CANTON OH Dec 5 2016 Frank Meeker joined the Canton Police Department Auxiliary in 1968.
Even today, at age 70 and the group's longest serving member at 48 years, the Nimishillen Township man is so dedicated to being an auxiliary police officer, he has no plans to step down anytime soon.
"I'll be here until I'm crawling on the ground," he said.
"We want him to stay with us as long as he can," said the auxiliary's commander, Mel Bieyl.
On Saturday at its annual holiday party at the city's Garden Center in Stadium Park, the Canton Police Department Auxiliary recognized him for his 48 years of service, surprising him as he walked in the door. Mayor Thomas Bernabei and City Safety Director Andrea Perry appeared briefly to thank him. Many of the auxiliary's 25 members and spouses were in attendance.
Bieyl recalled that he said, " 'At this time, we wanted to recognize Frank Meeker for his years of service.' He was shocked."
As he ate fried chicken, Meeker quipped that his immediate thought when entering was "where's the chow?"
Auxiliary Capt. Joe Burnosky, who joined in 1975, said, "He was always fun. He always liked to talk. ... He's got a lot of good dedication to the city. He enjoyed the work like I did. He's been an asset to the city."
Meeker, a former part-time East Canton police officer, former Ohio National Guardsman and former Nimishillen Township firefighter, said he joined the auxiliary because of its "good quality people." Over his career, he has worked as a freight driver and Canton Street Department worker. He said he's the chaplain for the Fraternal Order of Police Lodge 73 in Alliance.
Bieyl recalled that when he joined the auxiliary in 1982, Meeker trained him.
Meeker has served the auxiliary as captain, but recently he's eased into a role as the group's chaplain. He still helps direct traffic like for Light Up Downtown last week.
Bieyl said the auxiliary, which was founded around 1963, is made up of volunteers, who are unpaid except for the occasional security job. They get to wear police uniforms. They get to drive the cruisers. They're assigned radios. They often provide a security presence and direct traffic at public events such as races, games, parades, Light Up Downtown, Pro Football Hall of Fame events.
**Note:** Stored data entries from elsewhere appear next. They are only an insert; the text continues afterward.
Computed values

[GGA-PBE] PdAuSn8 (C2), neutral H interstitial, 30-atom cell: density of states within about 0.4 eV of the Fermi level = 0.406 states/eV per atom
[MS2] ordered Ta0.75Nb0.25 (Fm-3m): density of states within about 0.4 eV of the Fermi level = 1.284 states/eV per atom
[GGA-PBEsol] Ir-Cu-Al compound IrCu5Al6 (Pmmm), iron substituting for copper (next to 8 Al, 5 Cu and 1 Ir), 1 in 10: density of states within about 0.4 eV of the Fermi level = 0.298 states/eV per atom, spin polarisation near the Fermi level = -3.30 %, net spin moment of the cell = 0.304 μB, largest spin moment on one atom = 0.299 μB
[r²SCAN] Hg-Li compound HgLi3 (Fm-3m): density of states within about 0.4 eV of the Fermi level = 0.400 states/eV per atom
[GGA-PBE] LiCu2P2 (I4/mmm), neutral P-on-Li antisite, 25-atom cell: density of states within about 0.4 eV of the Fermi level = 0.256 states/eV per atom
[rev-vdW-DF2] NbPt2Se6 (P-3m1), Bi substituting for Pt, 12.5% Bi: density of states within about 0.4 eV of the Fermi level = 0.387 states/eV per atom
[WC] Ti2Rh (I4/mcm), Ag substituting for Rh, 25% Ag: density of states within about 0.4 eV of the Fermi level = 1.580 states/eV per atom
[r²SCAN] CInNb2 MAX phase (P6_3/mmc), cadmium substituting for indium, 25% Cd: density of states within about 0.4 eV of the Fermi level = 0.406 states/eV per atom
[GGA-PBE] Hf-Ga-Sn compound Hf5GaSn3 (P6_3/mcm), titanium substituting for hafnium (8-fold site), 1 in 20: density of states within about 0.4 eV of the Fermi level = 0.559 states/eV per atom
[DFT-LDA] ordered SnS1.5Te0.5 (P3m1), arsenic substituting for tellurium, 1 in 4: density of states within about 0.4 eV of the Fermi level = 0.243 states/eV per atom
[GGA-PBE] Ti2SiGe (Pmmm), neutral Ge vacancy, 32-atom cell: density of states within about 0.4 eV of the Fermi level = 0.751 states/eV per atom
[r2SCAN+rVV10] PtS4Te4Zr3 (Pm), neutral sulfur-site vacancy (site 3 of 4), 24-atom cell: density of states within about 0.4 eV of the Fermi level = 0.290 states/eV per atom
[rev-vdW-DF2] ordered PdTeSe0.5S0.5 (P3m1), neutral selenium on the palladium site (next to 6 Te), 36-atom cell: density of states within about 0.4 eV of the Fermi level = 0.448 states/eV per atom
[r2SCAN+rVV10] LuBa2Cu3O6 (P4/mmm) (remark: doubtful): density of states within about 0.4 eV of the Fermi level = 0.327 states/eV per atom
[GGA-PBEsol] Al3InN3P (Cm), neutral indium on the aluminum site (site 1 of 3), 24-atom cell: density of states within about 0.4 eV of the Fermi level = 0.123 states/eV per atom
[r2SCAN+D3(BJ)] Hf2SSe2Te (P3m1), neutral S-on-Te antisite, 24-atom cell (remark: doubtful: the average over energy may be far from the value at the Fermi level itself, and can even change the other way): density of states within about 0.4 eV of the Fermi level = 0.259 states/eV per atom
[GGA-PBEsol] ordered Cs0.5Rb0.5W2O6 (F-43m): density of states within about 0.4 eV of the Fermi level = 0.503 states/eV per atom
[LAK] Fe-Co-Ni compound Fe3Co4Ni5 (Pm): density of states within about 0.4 eV of the Fermi level = 0.595 states/eV per atom, spin polarisation near the Fermi level = -58.22 %, largest spin moment on one atom = 3.052 μB
[GGA-PBE] B2C2Y (P4/mbm): density of states within about 0.4 eV of the Fermi level = 0.165 states/eV per atom
[r²SCAN] Sn2GeSi (P3m1): density of states within about 0.4 eV of the Fermi level = 0.119 states/eV per atom
[GGA-PBE] zirconium telluride (ZrTe2) (P-3m1), tantalum substituting for zirconium, under +1.5% of biaxial strain in the (0001) plane, 11.1% Ta: density of states within about 0.4 eV of the Fermi level = 0.361 states/eV per atom
[GGA-PBEsol] hafnium tantalum carbide (HfTaC2) (R-3m), scandium substituting for tantalum, 25% Sc: density of states within about 0.4 eV of the Fermi level = 0.211 states/eV per atom
[r2SCAN+SOC] C3Ge3Si5Sn (P1): density of states within about 0.4 eV of the Fermi level = 0.087 states/eV per atom
[r²SCAN] CNZr2 (P4/mmm), neutral carbon self-interstitial, 32-atom cell: density of states within about 0.4 eV of the Fermi level = 0.241 states/eV per atom
[GGA-PBEsol] Hf3Nb2C5 (R-3m): density of states within about 0.4 eV of the Fermi level = 0.277 states/eV per atom, shear modulus (Hill average) = 205.9 GPa, Young's modulus (Hill average) = 495.6 GPa, elastic constant C11 = 544.0 GPa, elastic constant C12 = 133.0 GPa, elastic constant C13 = 158.2 GPa
[GGA-PBEsol] Br3PSc2 (P4/mmm), neutral phosphorus on the bromine site (2-fold site), 24-atom cell: density of states within about 0.4 eV of the Fermi level = 0.349 states/eV per atom
[GGA-PBE] lanthanum copper silicide (LaCuSi) (P6_3/mmc), tin substituting for silicon, 1 in 8: density of states within about 0.4 eV of the Fermi level = 0.578 states/eV per atom
[GGA-PBE] ordered CrMo0.25W0.75N2 (P-3m1) (remark: doubtful): density of states within about 0.4 eV of the Fermi level = 0.675 states/eV per atom
[DFT-LDA] zirconium molybdenum nitride (ZrMoN2) (P-6), lead substituting for zirconium (3-fold site), 16.7% Pb: density of states within about 0.4 eV of the Fermi level = 0.376 states/eV per atom
[vdW-DF-cx] barium germanide (BaGe5) (Imma), arsenic substituting for germanium (site 1 of 3), 5% As: density of states within about 0.4 eV of the Fermi level = 0.296 states/eV per atom
[GGA-PBEsol] ordered Ta0.25Nb0.75C (C2/m), hydrogen substituting for carbon (next to 4 Nb and 2 Ta), 6.25% H: density of states within about 0.4 eV of the Fermi level = 0.361 states/eV per atom
[GGA-PBE] Pt-Pd-Au compound PtPdAu2 (P2/m), neutral gold-site vacancy (next to 6 Au, 2 Pd and 4 Pt), 32-atom cell (remark: doubtful): density of states within about 0.4 eV of the Fermi level = 0.733 states/eV per atom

However, they are not sworn police officers. They have no arrest powers. They're not armed. They don't have to complete police academy training. They don't respond to 911 calls.
But auxiliary officers have to pass a background check. They learn how to use mace and a police baton. They go through a basic training course. The police department regularly asks auxiliary officers to volunteer for different jobs.
They can give out parking tickets. And they're often the regular police's eyes on the ground. They'll often check homes where the occupants are on vacation to ensure they haven't been broken into. They'll speak at schools. Occasionally, an auxiliary officer will become a sworn police officer.